Review by Kirkus Book Review

How generations of a biracial family found their lives shaped--and distorted--by the color line. A light-skinned African American, New York native Jones had a life-changing epiphany in college when a fellow student implied that she was "not [Black] enough." It was then she realized that her racially ambiguous appearance "unsettled, perplexed, and even provoked." In this book that began as a quest in her 20s to understand her family roots and took her to Kentucky and North Carolina, the Johns Hopkins history professor examines how perceptions of color affected different generations of men and women in her family. For some, like the light-skinned grandfather who led a historically Black women's college, living close to the color line caused painful misunderstandings and a "theft" of identity. Historians writing about him called him white, on the basis of photographs rather than background, which included a formerly enslaved mother and free person of color father. Those in her family who chose to intermarry faced some combination of legal and social discrimination. A white great-great-grandmother from the pre--Civil War era who chose to marry a man of color not only "gave up her past" but also lived in fear of facing penalties for breaking federal anti-miscegenation laws. Jones' own white mother married her Black father in 1950s Jim Crow America. The difficulties the couple experienced included obstacles buying a home together and social isolation. The price Jones paid as the pair's biracial child was to be defined as a legal ambiguity along the same color line that had so bedeviled her ancestors. Eloquent, candid, and meticulously researched, this book will appeal to both lovers of family memoir and scholars of Black history. A deftly woven multigenerational tapestry that celebrates the complexity of African American history and identity. Copyright (c) Kirkus Reviews, used with permission.

**EXERCISE SET**
• 1. List the three verbs that the Kirkus book review quotes to describe the effect of Jones' racially ambiguous appearance.
• 2. According to the book review, what kind of institution did Jones' light-skinned grandfather lead?

**INFORMATION SUPPLIED**
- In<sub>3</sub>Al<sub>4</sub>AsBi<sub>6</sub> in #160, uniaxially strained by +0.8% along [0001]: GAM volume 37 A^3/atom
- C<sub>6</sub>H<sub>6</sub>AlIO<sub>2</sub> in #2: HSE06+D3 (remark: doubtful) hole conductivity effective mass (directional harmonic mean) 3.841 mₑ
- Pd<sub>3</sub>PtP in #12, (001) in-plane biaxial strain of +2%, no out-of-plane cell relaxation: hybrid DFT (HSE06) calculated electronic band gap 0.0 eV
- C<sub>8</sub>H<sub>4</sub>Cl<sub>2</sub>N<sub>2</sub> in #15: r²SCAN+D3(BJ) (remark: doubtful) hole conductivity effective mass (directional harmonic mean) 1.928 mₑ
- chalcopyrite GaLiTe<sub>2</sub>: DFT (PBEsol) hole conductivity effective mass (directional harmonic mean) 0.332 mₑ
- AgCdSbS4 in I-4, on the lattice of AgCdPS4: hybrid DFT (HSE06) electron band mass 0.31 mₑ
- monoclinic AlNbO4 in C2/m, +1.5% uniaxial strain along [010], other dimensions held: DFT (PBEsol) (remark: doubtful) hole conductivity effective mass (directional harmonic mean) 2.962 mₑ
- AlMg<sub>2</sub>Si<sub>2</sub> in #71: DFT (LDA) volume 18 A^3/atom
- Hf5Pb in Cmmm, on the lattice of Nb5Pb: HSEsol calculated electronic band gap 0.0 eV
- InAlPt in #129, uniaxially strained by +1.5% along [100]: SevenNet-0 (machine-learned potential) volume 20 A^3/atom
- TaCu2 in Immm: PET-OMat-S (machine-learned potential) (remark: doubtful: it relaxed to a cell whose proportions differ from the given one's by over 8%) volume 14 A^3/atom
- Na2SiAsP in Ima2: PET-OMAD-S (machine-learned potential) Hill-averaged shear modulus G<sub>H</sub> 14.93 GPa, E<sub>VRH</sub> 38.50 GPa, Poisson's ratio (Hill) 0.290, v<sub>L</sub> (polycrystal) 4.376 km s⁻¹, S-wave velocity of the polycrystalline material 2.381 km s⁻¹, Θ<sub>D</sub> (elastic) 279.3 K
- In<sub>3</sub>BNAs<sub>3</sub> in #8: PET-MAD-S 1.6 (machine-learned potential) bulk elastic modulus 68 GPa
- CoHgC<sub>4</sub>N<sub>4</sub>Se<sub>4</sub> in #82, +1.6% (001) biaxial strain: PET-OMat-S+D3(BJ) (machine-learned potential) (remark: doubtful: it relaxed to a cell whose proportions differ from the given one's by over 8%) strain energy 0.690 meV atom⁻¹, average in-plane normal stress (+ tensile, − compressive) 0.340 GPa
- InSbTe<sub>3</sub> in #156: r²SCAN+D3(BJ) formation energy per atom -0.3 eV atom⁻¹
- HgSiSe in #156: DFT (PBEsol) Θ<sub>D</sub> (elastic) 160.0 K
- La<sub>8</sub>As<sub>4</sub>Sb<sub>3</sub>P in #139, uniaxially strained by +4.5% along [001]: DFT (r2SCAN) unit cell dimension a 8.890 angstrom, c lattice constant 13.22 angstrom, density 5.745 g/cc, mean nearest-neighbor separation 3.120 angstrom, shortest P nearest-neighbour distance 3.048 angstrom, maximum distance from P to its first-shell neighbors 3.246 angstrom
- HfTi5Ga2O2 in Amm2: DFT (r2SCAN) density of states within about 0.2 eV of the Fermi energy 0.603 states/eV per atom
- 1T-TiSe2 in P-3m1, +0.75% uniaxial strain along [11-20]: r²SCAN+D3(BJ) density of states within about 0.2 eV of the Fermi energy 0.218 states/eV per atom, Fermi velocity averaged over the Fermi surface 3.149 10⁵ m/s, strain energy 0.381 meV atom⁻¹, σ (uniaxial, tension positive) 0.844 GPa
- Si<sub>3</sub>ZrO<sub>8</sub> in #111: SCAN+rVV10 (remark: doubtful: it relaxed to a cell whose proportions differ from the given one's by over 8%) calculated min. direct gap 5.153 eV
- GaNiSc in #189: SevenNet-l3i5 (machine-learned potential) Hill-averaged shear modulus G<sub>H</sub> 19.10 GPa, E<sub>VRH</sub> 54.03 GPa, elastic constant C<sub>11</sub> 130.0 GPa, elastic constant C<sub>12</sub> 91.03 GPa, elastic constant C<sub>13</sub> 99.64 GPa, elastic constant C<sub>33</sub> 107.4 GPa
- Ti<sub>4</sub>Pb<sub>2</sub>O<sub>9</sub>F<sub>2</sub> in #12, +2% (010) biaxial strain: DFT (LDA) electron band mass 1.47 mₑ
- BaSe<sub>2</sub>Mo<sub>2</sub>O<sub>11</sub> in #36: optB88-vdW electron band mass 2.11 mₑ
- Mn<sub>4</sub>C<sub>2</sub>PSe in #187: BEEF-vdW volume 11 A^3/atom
---
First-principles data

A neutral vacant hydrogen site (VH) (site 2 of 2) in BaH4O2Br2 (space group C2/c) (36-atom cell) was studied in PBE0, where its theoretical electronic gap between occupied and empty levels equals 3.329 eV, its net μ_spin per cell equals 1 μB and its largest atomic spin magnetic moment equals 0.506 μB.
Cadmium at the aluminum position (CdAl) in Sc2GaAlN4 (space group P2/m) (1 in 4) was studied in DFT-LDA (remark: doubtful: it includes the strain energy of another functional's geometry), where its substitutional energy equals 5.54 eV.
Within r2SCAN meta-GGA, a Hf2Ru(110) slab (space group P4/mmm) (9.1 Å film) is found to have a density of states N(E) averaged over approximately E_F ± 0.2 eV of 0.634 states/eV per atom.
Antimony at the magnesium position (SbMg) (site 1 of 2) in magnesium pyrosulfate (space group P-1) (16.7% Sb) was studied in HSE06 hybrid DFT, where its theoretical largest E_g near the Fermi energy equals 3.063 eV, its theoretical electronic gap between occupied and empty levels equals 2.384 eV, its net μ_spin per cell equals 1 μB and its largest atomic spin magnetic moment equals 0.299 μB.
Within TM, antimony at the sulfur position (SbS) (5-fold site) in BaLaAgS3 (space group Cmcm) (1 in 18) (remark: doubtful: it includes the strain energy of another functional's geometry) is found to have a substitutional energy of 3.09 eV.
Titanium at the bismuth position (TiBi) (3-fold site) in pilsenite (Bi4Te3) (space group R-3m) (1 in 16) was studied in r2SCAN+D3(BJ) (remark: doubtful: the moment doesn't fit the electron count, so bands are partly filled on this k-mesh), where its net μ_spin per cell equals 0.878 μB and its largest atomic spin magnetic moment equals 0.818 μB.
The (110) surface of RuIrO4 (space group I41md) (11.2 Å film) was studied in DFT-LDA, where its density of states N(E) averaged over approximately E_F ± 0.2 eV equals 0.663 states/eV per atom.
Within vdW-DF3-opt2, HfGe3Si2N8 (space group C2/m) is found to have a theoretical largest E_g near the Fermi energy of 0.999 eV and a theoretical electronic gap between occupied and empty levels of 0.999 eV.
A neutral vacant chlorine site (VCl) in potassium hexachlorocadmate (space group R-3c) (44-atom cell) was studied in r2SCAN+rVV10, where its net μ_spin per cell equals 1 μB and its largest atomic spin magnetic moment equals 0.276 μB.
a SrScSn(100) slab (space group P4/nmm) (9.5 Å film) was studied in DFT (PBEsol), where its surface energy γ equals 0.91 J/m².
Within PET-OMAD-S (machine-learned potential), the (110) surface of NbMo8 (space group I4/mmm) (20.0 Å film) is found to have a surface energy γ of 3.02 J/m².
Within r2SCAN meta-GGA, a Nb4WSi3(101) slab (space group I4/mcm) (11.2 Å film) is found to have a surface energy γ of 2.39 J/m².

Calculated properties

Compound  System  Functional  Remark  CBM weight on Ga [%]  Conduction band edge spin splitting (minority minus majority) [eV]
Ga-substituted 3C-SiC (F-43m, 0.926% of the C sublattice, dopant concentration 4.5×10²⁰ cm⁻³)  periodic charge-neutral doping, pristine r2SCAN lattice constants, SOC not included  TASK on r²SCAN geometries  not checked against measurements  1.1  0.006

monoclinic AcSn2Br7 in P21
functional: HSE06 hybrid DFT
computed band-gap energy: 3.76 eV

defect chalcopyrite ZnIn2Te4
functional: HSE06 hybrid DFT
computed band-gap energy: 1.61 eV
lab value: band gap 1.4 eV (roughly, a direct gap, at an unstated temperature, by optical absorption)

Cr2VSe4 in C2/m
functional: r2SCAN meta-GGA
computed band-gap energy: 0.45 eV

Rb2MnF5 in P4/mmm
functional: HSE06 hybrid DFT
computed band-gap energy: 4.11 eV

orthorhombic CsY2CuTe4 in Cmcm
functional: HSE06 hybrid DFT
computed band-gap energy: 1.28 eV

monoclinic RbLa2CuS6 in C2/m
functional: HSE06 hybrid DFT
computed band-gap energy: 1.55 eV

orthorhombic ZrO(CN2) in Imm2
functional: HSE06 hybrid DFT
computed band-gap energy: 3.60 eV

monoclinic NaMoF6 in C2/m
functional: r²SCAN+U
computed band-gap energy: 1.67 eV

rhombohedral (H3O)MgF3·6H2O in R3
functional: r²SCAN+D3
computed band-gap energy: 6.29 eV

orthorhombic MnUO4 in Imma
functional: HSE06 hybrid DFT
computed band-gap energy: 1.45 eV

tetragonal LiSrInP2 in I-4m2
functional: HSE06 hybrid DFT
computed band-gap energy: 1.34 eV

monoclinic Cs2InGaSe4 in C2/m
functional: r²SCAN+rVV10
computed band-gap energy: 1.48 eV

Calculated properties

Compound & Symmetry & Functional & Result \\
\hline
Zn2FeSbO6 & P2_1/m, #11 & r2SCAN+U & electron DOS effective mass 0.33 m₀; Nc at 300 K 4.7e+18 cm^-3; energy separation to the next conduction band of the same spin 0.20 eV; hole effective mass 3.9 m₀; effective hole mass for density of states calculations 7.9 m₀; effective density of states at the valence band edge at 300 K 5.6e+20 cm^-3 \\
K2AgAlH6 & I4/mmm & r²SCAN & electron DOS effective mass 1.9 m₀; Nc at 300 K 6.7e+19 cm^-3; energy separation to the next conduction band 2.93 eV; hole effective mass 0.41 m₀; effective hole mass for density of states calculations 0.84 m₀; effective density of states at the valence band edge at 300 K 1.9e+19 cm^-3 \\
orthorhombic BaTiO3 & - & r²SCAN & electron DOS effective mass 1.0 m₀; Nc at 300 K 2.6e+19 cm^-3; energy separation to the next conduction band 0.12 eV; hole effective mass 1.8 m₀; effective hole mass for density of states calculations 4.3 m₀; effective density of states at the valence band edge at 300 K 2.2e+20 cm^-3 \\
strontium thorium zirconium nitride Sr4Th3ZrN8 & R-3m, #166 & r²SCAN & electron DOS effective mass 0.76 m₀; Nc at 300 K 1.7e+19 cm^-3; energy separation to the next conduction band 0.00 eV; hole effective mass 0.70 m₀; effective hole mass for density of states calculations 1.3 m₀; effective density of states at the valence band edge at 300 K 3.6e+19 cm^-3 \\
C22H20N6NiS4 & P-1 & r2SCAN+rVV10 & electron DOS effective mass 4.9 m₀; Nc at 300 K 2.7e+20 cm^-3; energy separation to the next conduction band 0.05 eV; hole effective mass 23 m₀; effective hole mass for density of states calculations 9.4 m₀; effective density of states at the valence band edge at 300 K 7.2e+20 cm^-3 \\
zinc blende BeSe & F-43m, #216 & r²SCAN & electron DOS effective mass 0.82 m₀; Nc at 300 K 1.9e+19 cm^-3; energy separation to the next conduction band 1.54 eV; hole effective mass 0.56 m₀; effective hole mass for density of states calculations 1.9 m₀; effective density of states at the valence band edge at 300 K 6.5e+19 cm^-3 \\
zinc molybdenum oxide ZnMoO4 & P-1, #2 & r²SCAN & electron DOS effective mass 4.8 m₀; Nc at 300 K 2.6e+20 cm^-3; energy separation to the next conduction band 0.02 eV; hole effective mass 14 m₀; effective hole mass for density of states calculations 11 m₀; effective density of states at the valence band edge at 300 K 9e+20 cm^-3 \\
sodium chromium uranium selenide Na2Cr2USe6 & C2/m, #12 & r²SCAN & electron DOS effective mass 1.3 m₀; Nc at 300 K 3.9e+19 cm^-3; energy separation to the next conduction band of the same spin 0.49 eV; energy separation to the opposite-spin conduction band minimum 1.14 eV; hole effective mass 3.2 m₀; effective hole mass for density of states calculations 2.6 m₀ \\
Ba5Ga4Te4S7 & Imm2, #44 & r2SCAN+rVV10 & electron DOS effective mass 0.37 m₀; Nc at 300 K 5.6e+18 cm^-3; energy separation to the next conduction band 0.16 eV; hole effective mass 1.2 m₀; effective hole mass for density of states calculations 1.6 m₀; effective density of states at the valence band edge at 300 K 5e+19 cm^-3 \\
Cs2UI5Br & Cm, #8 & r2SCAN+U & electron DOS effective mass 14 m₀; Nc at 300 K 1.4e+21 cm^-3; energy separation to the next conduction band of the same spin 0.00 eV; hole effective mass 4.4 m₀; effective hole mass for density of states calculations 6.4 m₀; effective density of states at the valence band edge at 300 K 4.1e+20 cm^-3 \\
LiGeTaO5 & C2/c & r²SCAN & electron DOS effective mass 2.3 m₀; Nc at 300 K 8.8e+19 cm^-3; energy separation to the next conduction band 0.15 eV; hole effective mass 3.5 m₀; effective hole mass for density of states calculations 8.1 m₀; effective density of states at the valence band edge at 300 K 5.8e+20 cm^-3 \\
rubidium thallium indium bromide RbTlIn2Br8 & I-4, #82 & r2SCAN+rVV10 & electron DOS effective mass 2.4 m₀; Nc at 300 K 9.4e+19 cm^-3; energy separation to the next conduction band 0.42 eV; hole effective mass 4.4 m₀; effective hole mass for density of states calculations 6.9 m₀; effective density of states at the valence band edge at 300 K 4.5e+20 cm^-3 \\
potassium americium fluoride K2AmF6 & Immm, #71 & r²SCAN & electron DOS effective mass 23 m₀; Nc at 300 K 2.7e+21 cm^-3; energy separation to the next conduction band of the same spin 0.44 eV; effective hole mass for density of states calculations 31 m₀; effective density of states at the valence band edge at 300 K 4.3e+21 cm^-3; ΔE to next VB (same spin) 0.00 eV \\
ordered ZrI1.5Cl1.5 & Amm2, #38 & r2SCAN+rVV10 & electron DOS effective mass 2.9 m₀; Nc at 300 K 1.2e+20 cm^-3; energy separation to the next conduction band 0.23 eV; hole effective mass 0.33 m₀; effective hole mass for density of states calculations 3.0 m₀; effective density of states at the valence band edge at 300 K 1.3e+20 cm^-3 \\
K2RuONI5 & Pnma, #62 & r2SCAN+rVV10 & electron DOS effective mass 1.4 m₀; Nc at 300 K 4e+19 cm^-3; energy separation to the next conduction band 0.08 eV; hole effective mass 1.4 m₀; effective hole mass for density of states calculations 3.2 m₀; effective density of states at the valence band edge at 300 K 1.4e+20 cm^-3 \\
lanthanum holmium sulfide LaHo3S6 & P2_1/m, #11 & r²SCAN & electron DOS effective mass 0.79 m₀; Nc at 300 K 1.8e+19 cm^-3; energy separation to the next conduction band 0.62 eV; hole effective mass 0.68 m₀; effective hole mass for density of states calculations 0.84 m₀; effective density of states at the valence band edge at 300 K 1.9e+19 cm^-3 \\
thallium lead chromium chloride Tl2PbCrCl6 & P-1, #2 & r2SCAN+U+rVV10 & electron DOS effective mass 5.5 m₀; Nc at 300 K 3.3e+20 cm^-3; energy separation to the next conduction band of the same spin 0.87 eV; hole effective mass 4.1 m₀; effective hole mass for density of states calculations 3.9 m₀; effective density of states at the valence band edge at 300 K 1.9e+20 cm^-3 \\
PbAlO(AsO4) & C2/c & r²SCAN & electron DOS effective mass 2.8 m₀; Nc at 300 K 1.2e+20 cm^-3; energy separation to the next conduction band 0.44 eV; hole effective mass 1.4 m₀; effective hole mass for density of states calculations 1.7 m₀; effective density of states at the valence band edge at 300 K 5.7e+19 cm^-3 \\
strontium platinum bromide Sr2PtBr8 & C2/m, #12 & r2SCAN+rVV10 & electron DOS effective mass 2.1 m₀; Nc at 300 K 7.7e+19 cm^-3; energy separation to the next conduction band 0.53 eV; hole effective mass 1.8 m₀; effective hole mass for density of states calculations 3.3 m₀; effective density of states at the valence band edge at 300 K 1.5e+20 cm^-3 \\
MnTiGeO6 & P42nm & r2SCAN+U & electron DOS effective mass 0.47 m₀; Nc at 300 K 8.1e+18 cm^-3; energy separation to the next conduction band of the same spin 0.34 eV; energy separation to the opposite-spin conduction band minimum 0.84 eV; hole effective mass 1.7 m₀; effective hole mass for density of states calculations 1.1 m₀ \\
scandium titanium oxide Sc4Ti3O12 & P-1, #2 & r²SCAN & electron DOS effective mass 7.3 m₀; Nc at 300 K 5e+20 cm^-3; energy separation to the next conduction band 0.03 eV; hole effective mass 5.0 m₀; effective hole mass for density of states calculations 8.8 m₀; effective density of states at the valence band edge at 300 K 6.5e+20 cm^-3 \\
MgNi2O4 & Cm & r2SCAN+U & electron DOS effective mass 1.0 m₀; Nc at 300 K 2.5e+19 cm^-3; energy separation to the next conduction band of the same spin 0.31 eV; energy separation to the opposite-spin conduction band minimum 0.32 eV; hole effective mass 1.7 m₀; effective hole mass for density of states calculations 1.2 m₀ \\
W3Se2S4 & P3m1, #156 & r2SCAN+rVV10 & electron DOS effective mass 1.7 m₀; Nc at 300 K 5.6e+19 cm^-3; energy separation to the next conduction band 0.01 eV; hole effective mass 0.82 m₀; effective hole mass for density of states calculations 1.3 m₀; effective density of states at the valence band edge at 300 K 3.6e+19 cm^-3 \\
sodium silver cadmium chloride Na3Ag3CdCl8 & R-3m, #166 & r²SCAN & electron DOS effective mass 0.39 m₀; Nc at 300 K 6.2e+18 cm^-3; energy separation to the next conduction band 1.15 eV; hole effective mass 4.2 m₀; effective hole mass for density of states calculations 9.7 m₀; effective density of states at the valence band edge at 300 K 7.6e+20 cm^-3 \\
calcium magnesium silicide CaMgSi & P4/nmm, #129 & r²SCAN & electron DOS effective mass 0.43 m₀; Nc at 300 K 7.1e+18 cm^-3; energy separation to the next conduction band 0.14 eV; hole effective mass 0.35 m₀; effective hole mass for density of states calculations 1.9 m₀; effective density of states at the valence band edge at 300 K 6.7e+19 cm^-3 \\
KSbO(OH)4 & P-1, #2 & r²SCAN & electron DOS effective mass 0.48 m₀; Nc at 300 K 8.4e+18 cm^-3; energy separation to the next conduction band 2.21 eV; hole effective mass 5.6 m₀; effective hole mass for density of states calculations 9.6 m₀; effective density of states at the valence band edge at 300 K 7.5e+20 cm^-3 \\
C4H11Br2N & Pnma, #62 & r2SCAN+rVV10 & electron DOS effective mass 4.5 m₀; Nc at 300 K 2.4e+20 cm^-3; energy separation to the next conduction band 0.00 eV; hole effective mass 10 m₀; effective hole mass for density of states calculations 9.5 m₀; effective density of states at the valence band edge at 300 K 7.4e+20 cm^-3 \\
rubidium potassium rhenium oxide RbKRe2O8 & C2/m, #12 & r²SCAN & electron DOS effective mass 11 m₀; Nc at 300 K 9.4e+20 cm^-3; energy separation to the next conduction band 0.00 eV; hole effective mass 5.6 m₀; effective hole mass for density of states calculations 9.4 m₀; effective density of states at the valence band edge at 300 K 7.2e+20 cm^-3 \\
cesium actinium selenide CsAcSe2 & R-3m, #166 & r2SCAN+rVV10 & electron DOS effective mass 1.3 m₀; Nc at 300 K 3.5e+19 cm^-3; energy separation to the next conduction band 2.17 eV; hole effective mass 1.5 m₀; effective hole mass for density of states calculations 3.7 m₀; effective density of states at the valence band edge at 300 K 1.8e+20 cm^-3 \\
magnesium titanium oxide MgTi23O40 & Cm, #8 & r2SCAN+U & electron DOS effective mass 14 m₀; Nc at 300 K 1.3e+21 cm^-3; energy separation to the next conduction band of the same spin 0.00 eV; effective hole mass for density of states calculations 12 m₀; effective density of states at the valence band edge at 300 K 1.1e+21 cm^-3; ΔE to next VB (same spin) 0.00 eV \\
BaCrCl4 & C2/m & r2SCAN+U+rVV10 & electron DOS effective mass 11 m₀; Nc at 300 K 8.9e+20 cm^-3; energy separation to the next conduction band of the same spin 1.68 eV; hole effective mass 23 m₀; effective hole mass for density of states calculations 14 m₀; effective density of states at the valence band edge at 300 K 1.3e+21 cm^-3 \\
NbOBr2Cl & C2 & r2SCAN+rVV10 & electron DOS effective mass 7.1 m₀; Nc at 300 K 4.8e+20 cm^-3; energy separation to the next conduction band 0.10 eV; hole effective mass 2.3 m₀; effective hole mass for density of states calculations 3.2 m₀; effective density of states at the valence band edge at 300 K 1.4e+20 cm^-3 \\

**ANSWERS TO EACH TASK**
• 1. unsettled, perplexed, provoked

• 2. A historically Black women's college.